Earlier this fall, four of us — total novices at long-distance treks — hiked around Europe’s highest mountain. (On the first day, big birds of prey circled high overhead. My hunch: They were vultures just waiting for one of us to drop.)
The Tour du Mont Blanc is a 100-mile, ten-day hike — but we cheated a bit, hiking the best 60 miles in six days from mountain lodge to mountain lodge, catching local buses through the less exciting parts, and letting a “sherpa service” shuttle our bags each day through France, Italy, and Switzerland, from Chamonix to Chamonix.
This was the first time I’d enjoyed a slice of Europe with my girlfriend Shelley, and we were joined by Sue and David from Minnesota. (I’ve worked with David Preston for 20 years at TPT – Twin Cities PBS. In the public television world, he’s considered the “pledge drive guru.”)
Each day, we’d hike what the trail signs said would be a five-hour hike — that took us six or seven. Our mantra: “Take our time. This is why we’re here.” Generally, the day would start at a 3,000-foot climb to a pass (or “col”) 8,000 feet above sea level. Each col was a little triumph, with its cairn of rocks arranged in a pile, dramatic weather blowing across, commanding views, and congratulatory selfies.

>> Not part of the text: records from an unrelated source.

{"compound": "orthorhombic In7Sn5", "space_group": "Pmm2", "system": "Cd at the Sn position (next to 6 In and 6 Sn), 1 out of 15", "method": "r2SCAN", "substitution energy E_sub [eV]": -0.17}
{"compound": "hexagonal Na2Se4TaV(11-20) surface", "space_group": "P-6m2", "system": "8.6 Å slab", "method": "PBEsol", "remark": "doubtful", "largest atomic spin magnetic moment [Bohr magnetons]": 0.951}
{"compound": "cubic Ag3AsSe4", "space_group": "P-43m", "system": "Si at the As position, 1 out of 4", "method": "MS-PBEl", "density of states N(E) averaged over approximately EF ± 0.4 eV [states/eV per atom]": 0.425}
{"compound": "tetragonal As3Ca4La2O2", "space_group": "I4/mmm", "system": "neutral H interstitial, relative to the pure elements, supercell of 44 atoms", "method": "vdW-DF-C09", "remark": "doubtful: it includes the strain energy of another functional's geometry", "formation energy [eV]": -0.84}
{"compound": "CdSe", "space_group": "P42/mnm", "method": "HSE06", "D_calc [g/cc]": 5.205, "avg. NN distance rNN [angstrom]": 2.635, "length of lattice vector a [angstrom]": 7.477, "unit-cell parameter c [angstrom]": 4.369, "average distance between Cd and its 4 nearest neighbours [angstrom]": 2.666, "measured": "CdSe (P63mc): density = 5.74 g/cm³ (300 K)"}
{"compound": "hexagonal AlN3Ti4", "space_group": "P6_3/mmc", "system": "Mn at the Ti position (3-fold site), doped with 12.5% manganese", "method": "r2SCAN", "remark": "doubtful: the cell isn't fully relaxed", "total spin moment per cell [Bohr magnetons]": 2.98, "largest atomic spin magnetic moment [Bohr magnetons]": 3.085}
{"compound": "hexagonal AsAuC2Ti4", "space_group": "P-6m2", "system": "Cu at the Au position, 1 out of 4", "method": "PBEsol", "density of states N(E) averaged over approximately EF ± 0.4 eV [states/eV per atom]": 0.632}
{"compound": "Heusler TiCo2Al", "space_group": "Fm-3m", "system": "Ta substituting for Co, 12.5% Ta", "method": "r2SCAN", "density of states N(E) averaged over approximately EF ± 0.4 eV [states/eV per atom]": 0.442, "electron spin polarization in an energy window around EF [%]": 31.83, "largest atomic spin magnetic moment [Bohr magnetons]": 1.132}
{"compound": "rhombohedral BiC2Sc4", "space_group": "R-3m", "system": "Pb at the Bi position, 1 out of 4", "method": "r2SCAN", "substitution energy E_sub [eV]": 0.01}
{"compound": "rhombohedral I2OTh", "space_group": "R3m", "system": "La at the Th position, 1 out of 7", "method": "HSE06+D3(BJ)", "computed occupied-unoccupied gap [eV]": 0.000}
{"compound": "triclinic Cl2K", "space_group": "P-1", "method": "GW (G₀W₀@r²SCAN)", "computed energy band gap [eV]": 5.43}
{"compound": "tetragonal Co2Ga3Ni", "space_group": "P4/mmm", "method": "HSE06", "remark": "doubtful: it includes the strain energy of another functional's geometry", "heat of formation [eV per atom]": -0.18}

Part of our pre-trip training was taking steep hikes closer to home. As a typical day’s climb on the TMB is a thousand meters (or roughly 3,000 feet), I’d recommend choosing a practice hike with a 3,000-foot elevation gain so you can use it as a reference point. Ours in Washington State was the Mount Si trail. We even had a term for a 3,000-foot altitude gain: “a Mount Si.”